Each seagrass species recovers from damage at a different rate, but in general, recovery can take anywhere between a few months to several years. Injuries to leaves and stems are less detrimental than damage to the underground root system, from which seagrasses may not recover.
The Florida Fish and and Wildlife Conservation Commission recommends the following actions to protect and conserve seagrasses:
- Be Aware: If you live near the coast or along a river, be careful when applying fertilisers and pesticides to your lawn. Use only the amount of fertiliser required and consider using a slow-release fertiliser. Gutters and storm drains transport excess lawn chemicals to the water.
- Read the Waters: Wear polarised sunglasses when boating to reduce the surface glare to help you see shallow areas and seagrass beds. Polarised sunglasses can also help you see and avoid manatees and underwater hazards.
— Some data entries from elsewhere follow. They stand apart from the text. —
Computed values

HSE06 run on Ga on As's site near the interface of pseudomorphic Al0.25Ga0.75As on GaAs(001), 4.9 Å into the Al0.25Ga0.75As from interface 1, at a site bonded to 1 Al + 3 Ga (remark: one site in one model; this method missed its lab check) finished: isotropic 69Ga hyperfine splitting constant of the atom bearing the most spin density, in the +1 charge state = -93.3 MHz
HSE06 run on dangling bond on a Ga atom back-bonded to two As and one O, near the interface between Al2O3 and GaAs(001) terminated by Ga, 0.5 Å into the GaAs from interface 2, the lower cation-terminated (001) face of GaAs against Al2O3 (remark: one site in one model; this method missed its lab check) finished: isotropic 69Ga hyperfine splitting constant of the atom bearing the most spin density, in the 0 charge state = 2638.7 MHz
HSE06 run on V_N near the interface of coherently strained Al0.25Ga0.75N on GaN(0001), 4.2 Å into the GaN from interface 1, the Ga face, (0001), of GaN against Al0.25Ga0.75N, at a site bonded to 4 Ga (remark: one site in one model; this method missed its lab check) finished: isotropic 69Ga hyperfine splitting constant of the atom bearing the most spin density, in the 0 charge state = 835.9 MHz
HSE06 run on unsaturated Ga bond with As_2O back-bonds near the interface of Al2O3 on cation-terminated In0.5Ga0.5As(001), 0.3 Å into the In0.5Ga0.5As from interface 2, the lower cation-terminated (001) face of In0.5Ga0.5As against Al2O3 (remark: one site in one model; this method missed its lab check) finished: isotropic 69Ga hyperfine splitting constant of the atom bearing the most spin density, in the 0 charge state = 3117.5 MHz
HSE06 run on nitrogen vacancy near the Al2O3/GaN(0001) interface, 3.5 Å into the GaN from interface 2, the N face, (000-1), of GaN against Al2O3, at a site bonded to 4 Ga (remark: one site in one model; this method missed its lab check) finished: isotropic 69Ga hyperfine splitting constant of the atom bearing the most spin density, in the 0 charge state = 777.7 MHz
HSE06 run on nitrogen vacancy near the Al2O3/Al0.25Ga0.75N(0001) interface, 1.5 Å into the Al0.25Ga0.75N from interface 1, the Ga face, (0001), of Al0.25Ga0.75N against Al2O3, at a site bonded to 1 Al + 3 Ga (remark: one site in one model; the defect moves or rebonds away from this site; this method missed its lab check) finished: isotropic 69Ga hyperfine splitting constant of the atom bearing the most spin density, in the +2 charge state = 1955.0 MHz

- Know Your Boating Signs and Markers: Operate your boat in marked channels to prevent running around and damaging your boat and seagrass beds. Know the correct side to stay on when approaching channel markers. Learn the shapes and markings of signs warning boaters of dangerous shallows and areas where boats are prohibited by law.
- Know Your Depth and Draft: Slow down and idle when you doubt the depth, you probably cut seagrass if you leave a muddy trail behind your boat. Tilt or stop your engine if necessary. If you run aground, pole or walk your boat to deeper water. Never try to motor your way out. This will cause extensive damage to seagrass and may harm your motor. Know the times for your low and high tides.
- Be On the Lookout: Docks, boathouses, and even boats can block sunlight from reaching the seagrass below. Consider building the dock five feet above the water and using grating rather than planks when building or repairing a dock. Extend the dock to deeper water, so your boat does not shade seagrass.
- Study Your Charts: Use navigational charts, fishing maps, or local boating guides to become familiar with waterways. These nautical charts alert you to shallow areas, so you don't run aground and damage seagrass. Know before you go.
Now that we know a little bit more about seagrases and their importance, we hope you’ll help create awareness of them and help to conserve them. The Lungs of The Sea are counting on you!